[TASK REQUIREMENTS] Lines that include "sheet" make up the answer; copy all of them from the data below.

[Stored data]
- - -
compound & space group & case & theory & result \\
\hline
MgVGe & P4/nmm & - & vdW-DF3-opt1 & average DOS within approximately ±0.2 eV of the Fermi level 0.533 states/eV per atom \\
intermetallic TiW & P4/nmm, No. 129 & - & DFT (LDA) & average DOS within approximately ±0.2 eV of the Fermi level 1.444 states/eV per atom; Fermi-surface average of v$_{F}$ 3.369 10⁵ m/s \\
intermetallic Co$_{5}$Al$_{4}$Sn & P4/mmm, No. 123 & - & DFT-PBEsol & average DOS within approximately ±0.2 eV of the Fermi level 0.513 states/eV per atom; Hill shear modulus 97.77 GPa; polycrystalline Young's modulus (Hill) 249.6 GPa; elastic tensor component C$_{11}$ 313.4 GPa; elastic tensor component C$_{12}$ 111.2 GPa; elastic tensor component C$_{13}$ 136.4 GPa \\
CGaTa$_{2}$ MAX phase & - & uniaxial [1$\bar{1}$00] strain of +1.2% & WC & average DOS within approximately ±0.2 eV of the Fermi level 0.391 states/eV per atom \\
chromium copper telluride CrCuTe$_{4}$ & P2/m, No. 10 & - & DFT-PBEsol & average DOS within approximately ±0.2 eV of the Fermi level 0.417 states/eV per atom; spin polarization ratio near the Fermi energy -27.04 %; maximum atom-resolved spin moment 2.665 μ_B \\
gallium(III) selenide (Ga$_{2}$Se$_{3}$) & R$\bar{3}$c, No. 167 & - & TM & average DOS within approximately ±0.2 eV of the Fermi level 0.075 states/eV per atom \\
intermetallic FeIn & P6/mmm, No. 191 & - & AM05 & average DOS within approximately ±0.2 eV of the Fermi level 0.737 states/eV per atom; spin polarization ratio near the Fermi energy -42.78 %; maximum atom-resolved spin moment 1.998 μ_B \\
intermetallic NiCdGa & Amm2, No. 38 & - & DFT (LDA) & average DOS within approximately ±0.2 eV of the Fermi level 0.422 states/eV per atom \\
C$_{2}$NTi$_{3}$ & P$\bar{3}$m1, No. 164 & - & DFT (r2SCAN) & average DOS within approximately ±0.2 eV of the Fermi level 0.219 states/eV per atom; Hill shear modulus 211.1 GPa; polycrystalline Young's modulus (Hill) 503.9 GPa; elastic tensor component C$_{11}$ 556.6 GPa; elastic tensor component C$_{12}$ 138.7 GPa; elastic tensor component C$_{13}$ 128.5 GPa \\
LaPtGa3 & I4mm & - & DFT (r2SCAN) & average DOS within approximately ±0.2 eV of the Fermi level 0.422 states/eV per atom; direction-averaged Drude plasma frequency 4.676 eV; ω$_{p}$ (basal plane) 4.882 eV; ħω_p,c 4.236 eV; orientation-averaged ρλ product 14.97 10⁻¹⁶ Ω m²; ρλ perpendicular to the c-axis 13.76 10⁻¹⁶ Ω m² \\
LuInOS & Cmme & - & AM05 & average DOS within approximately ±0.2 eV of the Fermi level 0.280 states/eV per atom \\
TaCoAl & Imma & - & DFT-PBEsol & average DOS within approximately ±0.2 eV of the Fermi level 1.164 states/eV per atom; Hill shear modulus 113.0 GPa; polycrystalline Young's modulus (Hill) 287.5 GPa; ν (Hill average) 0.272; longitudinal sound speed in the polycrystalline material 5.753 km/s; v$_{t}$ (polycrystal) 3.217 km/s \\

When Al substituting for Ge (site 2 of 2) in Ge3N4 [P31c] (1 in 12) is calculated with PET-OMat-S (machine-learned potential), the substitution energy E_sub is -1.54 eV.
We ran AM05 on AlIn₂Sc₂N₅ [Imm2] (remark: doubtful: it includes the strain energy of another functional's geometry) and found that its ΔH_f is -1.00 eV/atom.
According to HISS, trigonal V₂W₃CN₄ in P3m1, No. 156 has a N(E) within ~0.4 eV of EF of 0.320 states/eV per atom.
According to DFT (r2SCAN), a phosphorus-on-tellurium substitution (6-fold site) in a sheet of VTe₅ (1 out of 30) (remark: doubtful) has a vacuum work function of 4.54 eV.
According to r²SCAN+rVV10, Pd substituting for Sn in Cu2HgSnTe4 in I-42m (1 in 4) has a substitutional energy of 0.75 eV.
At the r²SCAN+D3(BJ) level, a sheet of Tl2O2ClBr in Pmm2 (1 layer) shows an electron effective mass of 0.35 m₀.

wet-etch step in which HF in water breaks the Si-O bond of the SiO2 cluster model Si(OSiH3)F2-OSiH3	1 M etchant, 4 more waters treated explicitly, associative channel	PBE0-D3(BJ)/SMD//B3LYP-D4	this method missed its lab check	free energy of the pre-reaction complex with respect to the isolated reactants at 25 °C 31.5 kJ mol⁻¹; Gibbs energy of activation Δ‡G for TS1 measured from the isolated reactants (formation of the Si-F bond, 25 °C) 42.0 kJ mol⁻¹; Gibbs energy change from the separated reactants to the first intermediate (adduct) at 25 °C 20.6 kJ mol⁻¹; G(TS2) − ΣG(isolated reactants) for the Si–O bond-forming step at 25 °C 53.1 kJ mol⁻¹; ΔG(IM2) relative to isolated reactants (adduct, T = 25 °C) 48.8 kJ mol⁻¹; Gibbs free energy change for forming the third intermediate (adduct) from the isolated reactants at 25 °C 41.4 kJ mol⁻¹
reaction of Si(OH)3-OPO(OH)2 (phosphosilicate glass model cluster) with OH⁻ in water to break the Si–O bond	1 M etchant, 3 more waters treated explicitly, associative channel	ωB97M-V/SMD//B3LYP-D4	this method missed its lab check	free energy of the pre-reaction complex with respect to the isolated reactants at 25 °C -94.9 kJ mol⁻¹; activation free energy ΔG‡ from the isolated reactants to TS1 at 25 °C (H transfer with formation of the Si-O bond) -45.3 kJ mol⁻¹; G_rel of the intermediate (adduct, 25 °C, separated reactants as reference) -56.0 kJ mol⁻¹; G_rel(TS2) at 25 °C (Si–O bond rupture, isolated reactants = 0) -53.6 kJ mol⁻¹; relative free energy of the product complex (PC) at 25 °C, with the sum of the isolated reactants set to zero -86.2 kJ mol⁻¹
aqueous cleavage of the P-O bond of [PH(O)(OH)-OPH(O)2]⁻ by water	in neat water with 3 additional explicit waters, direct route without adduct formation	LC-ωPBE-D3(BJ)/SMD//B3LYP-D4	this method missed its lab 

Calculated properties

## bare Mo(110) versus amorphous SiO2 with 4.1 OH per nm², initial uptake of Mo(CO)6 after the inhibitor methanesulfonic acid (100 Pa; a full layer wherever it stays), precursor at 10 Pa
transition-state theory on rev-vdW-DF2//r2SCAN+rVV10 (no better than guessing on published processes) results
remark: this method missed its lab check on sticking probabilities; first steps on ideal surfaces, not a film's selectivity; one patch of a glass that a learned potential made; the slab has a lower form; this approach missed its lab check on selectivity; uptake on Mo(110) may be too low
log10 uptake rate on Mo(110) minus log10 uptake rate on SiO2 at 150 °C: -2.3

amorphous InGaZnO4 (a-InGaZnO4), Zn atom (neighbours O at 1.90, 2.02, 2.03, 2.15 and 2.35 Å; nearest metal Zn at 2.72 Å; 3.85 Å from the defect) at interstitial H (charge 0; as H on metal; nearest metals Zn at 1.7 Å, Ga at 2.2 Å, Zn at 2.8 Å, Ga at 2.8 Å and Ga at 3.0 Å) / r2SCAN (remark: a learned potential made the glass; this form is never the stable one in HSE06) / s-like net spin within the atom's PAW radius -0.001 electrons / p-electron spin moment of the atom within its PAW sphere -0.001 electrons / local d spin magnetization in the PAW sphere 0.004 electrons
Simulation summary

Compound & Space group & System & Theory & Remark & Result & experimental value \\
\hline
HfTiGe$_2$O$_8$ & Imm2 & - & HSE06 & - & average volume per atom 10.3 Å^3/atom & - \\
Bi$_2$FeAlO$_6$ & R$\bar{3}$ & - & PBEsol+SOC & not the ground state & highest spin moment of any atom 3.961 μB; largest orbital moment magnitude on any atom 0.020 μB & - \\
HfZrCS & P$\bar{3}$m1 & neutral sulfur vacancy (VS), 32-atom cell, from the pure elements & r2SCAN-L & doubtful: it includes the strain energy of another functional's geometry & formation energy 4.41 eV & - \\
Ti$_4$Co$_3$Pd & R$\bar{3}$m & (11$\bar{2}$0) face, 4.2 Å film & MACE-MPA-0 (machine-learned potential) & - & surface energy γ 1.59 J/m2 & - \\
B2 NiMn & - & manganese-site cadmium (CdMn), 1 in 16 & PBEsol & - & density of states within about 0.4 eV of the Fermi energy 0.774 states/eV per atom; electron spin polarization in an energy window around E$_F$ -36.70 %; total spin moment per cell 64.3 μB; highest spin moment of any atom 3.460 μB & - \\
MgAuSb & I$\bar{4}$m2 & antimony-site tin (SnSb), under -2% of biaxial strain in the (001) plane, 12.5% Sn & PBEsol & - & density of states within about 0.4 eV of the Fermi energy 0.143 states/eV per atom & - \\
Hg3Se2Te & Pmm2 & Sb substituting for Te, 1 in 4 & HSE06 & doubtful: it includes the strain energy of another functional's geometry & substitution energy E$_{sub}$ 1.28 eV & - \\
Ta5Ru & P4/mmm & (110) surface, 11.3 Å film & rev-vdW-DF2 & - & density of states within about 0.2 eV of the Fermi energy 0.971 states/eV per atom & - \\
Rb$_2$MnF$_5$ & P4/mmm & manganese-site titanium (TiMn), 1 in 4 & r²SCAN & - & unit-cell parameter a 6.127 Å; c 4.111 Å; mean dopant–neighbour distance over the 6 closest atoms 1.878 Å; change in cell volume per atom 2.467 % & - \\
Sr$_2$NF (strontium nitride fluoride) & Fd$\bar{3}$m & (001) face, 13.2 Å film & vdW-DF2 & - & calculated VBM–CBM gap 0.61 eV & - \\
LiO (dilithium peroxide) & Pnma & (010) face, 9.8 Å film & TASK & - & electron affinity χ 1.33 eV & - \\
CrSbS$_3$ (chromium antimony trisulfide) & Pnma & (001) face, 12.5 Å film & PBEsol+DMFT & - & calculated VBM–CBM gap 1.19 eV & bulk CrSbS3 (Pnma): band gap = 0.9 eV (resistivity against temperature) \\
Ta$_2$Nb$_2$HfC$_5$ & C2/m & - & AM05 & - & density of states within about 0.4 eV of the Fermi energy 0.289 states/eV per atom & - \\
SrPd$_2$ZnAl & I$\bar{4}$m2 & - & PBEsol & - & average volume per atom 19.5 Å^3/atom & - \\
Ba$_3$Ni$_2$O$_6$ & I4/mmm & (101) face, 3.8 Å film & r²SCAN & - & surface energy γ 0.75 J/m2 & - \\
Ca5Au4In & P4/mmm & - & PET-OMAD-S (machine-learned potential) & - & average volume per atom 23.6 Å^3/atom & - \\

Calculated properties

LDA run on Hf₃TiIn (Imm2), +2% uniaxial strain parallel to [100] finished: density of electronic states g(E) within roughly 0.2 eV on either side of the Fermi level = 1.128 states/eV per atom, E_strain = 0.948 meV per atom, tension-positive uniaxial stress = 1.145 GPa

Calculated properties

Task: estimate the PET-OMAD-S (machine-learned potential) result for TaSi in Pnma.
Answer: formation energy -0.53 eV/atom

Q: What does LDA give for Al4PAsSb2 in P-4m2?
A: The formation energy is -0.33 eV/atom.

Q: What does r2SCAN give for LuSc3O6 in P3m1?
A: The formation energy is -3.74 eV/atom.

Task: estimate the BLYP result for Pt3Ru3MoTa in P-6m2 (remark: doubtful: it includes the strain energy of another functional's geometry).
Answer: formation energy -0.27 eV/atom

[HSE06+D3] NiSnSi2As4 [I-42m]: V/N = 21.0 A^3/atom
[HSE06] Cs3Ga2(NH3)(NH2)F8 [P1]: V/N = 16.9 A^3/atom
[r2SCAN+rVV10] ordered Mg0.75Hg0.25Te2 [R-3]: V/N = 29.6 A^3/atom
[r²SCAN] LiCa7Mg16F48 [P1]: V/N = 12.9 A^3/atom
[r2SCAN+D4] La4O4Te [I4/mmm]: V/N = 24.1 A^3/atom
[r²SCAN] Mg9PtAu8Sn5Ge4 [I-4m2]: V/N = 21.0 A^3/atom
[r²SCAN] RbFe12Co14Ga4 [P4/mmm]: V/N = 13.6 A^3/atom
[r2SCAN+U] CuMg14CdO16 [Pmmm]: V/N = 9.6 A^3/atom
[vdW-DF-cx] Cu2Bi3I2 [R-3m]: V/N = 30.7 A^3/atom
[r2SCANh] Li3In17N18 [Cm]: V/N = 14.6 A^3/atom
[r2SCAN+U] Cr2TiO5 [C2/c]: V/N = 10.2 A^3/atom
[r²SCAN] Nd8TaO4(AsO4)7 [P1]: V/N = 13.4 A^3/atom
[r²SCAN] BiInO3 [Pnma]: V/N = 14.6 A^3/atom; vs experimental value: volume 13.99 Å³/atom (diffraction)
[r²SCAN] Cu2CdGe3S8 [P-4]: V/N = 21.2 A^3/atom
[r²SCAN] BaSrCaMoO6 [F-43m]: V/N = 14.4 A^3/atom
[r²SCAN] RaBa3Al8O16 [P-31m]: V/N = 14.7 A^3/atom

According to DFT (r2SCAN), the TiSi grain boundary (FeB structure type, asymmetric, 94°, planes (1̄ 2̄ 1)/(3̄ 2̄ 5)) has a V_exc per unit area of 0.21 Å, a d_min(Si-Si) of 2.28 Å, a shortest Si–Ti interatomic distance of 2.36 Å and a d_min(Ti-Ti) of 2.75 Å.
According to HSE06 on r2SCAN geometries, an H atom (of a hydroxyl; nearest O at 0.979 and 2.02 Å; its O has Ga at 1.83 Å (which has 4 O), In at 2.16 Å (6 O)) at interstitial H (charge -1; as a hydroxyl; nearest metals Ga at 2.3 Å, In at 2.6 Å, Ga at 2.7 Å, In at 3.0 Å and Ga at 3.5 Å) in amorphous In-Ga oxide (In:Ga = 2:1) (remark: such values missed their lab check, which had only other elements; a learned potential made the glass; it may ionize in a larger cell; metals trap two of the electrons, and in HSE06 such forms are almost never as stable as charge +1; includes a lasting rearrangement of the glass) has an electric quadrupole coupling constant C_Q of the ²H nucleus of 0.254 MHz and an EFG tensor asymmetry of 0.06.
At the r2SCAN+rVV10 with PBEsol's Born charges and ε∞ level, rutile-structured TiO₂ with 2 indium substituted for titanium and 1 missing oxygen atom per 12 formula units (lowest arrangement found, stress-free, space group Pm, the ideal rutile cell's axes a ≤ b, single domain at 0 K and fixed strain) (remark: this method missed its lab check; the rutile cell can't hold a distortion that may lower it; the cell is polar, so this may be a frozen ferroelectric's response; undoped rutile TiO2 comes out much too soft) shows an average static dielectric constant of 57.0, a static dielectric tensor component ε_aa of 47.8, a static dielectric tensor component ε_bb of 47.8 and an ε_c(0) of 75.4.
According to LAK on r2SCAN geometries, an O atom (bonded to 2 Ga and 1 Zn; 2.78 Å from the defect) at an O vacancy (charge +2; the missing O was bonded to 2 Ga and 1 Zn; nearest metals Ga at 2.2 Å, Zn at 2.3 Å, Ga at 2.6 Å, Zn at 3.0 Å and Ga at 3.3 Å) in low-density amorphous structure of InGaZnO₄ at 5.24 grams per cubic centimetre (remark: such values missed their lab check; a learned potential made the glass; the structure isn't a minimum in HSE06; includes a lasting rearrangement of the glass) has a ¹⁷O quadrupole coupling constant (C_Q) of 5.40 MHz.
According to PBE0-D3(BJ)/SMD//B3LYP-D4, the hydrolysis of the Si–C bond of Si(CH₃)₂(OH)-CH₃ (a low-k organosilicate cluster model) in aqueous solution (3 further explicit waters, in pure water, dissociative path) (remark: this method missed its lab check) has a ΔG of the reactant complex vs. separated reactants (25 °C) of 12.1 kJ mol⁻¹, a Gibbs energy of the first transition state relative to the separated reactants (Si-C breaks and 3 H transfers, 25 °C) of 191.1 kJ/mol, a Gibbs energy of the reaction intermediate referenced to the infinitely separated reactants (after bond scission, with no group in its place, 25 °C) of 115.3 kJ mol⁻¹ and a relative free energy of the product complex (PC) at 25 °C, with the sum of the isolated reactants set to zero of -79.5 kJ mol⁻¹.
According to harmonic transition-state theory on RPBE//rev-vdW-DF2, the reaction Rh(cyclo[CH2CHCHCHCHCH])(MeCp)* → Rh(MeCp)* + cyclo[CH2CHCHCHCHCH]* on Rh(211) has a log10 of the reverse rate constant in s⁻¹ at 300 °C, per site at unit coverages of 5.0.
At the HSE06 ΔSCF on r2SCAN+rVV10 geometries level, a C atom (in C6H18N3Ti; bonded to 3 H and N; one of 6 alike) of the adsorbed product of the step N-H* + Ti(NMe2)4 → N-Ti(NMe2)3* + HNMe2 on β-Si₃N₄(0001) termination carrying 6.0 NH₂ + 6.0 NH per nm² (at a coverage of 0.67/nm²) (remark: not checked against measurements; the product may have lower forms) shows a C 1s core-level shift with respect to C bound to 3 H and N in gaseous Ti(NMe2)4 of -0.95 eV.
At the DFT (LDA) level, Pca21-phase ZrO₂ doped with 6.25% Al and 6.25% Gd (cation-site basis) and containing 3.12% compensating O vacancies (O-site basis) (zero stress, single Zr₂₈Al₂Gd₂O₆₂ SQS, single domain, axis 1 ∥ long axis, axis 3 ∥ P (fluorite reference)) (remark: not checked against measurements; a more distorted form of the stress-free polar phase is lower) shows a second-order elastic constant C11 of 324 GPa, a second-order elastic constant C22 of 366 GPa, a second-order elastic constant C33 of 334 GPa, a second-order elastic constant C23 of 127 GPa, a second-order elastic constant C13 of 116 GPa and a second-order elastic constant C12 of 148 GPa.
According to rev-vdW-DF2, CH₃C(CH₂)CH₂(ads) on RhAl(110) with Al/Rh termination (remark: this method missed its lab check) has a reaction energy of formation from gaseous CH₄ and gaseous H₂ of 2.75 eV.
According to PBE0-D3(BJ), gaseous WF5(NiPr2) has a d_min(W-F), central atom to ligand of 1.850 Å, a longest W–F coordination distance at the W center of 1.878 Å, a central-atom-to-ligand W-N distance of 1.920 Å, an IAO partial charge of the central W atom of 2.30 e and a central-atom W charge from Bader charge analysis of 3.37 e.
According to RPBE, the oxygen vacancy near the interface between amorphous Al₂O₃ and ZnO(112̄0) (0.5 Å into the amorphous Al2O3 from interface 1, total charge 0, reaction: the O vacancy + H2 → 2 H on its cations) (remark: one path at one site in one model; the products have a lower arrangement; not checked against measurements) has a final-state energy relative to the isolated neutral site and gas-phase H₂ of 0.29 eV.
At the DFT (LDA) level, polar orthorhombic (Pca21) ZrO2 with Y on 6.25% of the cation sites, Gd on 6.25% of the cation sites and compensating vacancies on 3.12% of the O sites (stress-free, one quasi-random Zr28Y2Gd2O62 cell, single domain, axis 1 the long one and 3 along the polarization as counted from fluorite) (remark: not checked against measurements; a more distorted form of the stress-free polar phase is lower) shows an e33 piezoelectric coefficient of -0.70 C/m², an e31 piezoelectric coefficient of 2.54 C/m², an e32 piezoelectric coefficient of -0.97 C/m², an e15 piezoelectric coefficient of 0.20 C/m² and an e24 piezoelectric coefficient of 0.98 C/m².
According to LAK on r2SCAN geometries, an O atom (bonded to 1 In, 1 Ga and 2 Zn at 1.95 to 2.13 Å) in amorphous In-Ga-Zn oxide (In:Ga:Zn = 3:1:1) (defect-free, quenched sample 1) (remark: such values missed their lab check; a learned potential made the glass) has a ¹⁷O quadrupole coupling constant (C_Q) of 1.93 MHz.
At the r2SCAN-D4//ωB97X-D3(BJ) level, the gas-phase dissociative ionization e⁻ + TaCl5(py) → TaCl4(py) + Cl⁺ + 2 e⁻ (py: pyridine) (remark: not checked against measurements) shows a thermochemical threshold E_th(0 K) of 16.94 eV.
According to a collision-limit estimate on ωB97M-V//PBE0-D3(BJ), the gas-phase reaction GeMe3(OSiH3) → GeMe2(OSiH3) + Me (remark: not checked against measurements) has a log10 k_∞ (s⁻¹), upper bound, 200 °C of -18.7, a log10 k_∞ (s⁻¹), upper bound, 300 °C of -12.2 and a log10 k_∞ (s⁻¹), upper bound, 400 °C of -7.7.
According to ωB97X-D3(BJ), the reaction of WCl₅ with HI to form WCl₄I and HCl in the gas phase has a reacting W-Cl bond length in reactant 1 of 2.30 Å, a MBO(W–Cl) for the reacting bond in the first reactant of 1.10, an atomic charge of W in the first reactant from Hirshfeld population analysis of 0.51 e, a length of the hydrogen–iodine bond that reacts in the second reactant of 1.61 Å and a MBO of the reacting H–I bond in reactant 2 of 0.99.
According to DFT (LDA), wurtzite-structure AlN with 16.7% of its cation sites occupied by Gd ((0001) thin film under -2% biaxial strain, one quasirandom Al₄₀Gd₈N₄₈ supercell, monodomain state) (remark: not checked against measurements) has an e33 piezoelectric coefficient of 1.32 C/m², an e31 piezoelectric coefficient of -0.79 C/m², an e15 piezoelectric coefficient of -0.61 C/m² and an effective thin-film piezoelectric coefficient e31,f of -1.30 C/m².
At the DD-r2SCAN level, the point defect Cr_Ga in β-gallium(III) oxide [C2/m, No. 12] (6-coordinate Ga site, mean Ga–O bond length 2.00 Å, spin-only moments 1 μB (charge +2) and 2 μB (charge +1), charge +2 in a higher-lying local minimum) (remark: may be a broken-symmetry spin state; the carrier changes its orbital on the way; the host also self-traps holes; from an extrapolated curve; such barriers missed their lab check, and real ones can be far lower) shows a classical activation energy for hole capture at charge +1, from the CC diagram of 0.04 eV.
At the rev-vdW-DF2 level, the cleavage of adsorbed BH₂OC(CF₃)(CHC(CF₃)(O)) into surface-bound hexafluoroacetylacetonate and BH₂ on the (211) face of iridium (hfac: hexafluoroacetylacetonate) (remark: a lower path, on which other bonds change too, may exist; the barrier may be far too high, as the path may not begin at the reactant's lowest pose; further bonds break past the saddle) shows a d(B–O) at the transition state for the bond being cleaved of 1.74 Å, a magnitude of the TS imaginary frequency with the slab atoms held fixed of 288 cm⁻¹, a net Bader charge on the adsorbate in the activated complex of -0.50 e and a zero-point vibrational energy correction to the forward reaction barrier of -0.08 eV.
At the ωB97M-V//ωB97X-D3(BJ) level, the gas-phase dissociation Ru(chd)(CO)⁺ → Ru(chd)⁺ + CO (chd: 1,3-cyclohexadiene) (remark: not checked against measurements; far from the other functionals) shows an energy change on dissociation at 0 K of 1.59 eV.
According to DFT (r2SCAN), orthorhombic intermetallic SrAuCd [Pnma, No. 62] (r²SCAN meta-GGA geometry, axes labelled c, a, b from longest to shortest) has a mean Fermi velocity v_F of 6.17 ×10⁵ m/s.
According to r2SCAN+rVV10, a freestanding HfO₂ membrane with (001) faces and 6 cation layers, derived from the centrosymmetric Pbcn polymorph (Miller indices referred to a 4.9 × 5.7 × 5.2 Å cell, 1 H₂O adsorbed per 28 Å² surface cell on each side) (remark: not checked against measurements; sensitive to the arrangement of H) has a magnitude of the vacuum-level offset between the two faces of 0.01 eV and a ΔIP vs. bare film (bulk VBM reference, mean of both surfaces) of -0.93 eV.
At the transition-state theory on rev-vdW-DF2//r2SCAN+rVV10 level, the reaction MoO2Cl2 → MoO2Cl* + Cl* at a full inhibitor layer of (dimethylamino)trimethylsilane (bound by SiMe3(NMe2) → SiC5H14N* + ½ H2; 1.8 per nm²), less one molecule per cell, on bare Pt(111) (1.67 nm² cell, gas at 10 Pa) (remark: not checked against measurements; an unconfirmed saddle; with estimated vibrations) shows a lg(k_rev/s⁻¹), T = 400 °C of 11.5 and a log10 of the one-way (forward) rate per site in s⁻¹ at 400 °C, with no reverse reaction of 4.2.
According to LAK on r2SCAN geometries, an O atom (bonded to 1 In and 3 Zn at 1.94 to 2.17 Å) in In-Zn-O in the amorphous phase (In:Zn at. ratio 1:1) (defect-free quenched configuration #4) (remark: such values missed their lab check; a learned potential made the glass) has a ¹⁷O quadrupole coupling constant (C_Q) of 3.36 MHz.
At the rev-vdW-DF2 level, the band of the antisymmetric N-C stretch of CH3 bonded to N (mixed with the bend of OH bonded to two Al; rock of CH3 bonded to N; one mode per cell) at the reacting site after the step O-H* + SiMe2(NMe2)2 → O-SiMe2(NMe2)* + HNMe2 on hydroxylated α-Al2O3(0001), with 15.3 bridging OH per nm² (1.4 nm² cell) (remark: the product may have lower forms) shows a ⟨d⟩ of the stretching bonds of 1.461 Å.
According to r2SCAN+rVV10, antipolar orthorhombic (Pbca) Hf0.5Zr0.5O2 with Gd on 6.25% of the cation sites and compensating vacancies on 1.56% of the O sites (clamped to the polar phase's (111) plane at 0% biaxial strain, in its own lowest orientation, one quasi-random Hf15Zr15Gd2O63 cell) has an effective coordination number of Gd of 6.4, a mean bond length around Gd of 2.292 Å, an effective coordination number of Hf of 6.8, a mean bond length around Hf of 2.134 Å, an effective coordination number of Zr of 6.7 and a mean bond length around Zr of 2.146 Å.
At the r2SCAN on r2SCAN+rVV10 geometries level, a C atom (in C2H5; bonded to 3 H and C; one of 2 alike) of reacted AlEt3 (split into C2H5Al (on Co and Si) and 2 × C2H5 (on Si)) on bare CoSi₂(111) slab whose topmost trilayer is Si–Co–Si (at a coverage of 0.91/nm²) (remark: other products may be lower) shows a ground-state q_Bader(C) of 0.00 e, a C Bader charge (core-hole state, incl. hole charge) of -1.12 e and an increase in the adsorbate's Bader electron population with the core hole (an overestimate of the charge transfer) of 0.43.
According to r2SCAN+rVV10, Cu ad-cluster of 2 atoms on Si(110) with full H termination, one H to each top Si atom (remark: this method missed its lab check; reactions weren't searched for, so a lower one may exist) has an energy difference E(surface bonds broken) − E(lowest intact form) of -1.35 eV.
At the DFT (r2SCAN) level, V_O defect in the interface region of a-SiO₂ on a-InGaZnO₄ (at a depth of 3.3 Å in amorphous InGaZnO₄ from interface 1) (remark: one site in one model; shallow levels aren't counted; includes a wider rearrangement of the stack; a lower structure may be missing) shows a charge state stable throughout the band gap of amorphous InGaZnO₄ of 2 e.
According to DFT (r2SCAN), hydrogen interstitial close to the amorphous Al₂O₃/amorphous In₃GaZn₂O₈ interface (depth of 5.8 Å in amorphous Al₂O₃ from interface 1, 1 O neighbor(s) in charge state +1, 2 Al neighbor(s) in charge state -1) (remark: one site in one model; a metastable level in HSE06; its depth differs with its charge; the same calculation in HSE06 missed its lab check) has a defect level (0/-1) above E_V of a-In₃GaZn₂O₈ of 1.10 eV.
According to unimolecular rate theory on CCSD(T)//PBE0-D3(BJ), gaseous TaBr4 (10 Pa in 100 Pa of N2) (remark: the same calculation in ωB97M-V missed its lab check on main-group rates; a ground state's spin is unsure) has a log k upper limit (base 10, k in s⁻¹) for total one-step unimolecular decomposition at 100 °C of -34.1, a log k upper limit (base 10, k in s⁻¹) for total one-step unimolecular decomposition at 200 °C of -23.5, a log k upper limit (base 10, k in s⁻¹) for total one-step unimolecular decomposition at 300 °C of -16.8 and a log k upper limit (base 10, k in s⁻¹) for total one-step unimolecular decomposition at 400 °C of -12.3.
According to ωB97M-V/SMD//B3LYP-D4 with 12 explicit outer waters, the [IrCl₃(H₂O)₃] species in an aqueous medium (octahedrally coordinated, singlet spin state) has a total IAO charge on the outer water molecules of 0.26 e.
- - -
[SOLUTION TO THIS PROBLEM]
According to DFT (r2SCAN), a phosphorus-on-tellurium substitution (6-fold site) in a sheet of VTe₅ (1 out of 30) (remark: doubtful) has a vacuum work function of 4.54 eV.
At the r²SCAN+D3(BJ) level, a sheet of Tl2O2ClBr in Pmm2 (1 layer) shows an electron effective mass of 0.35 m₀.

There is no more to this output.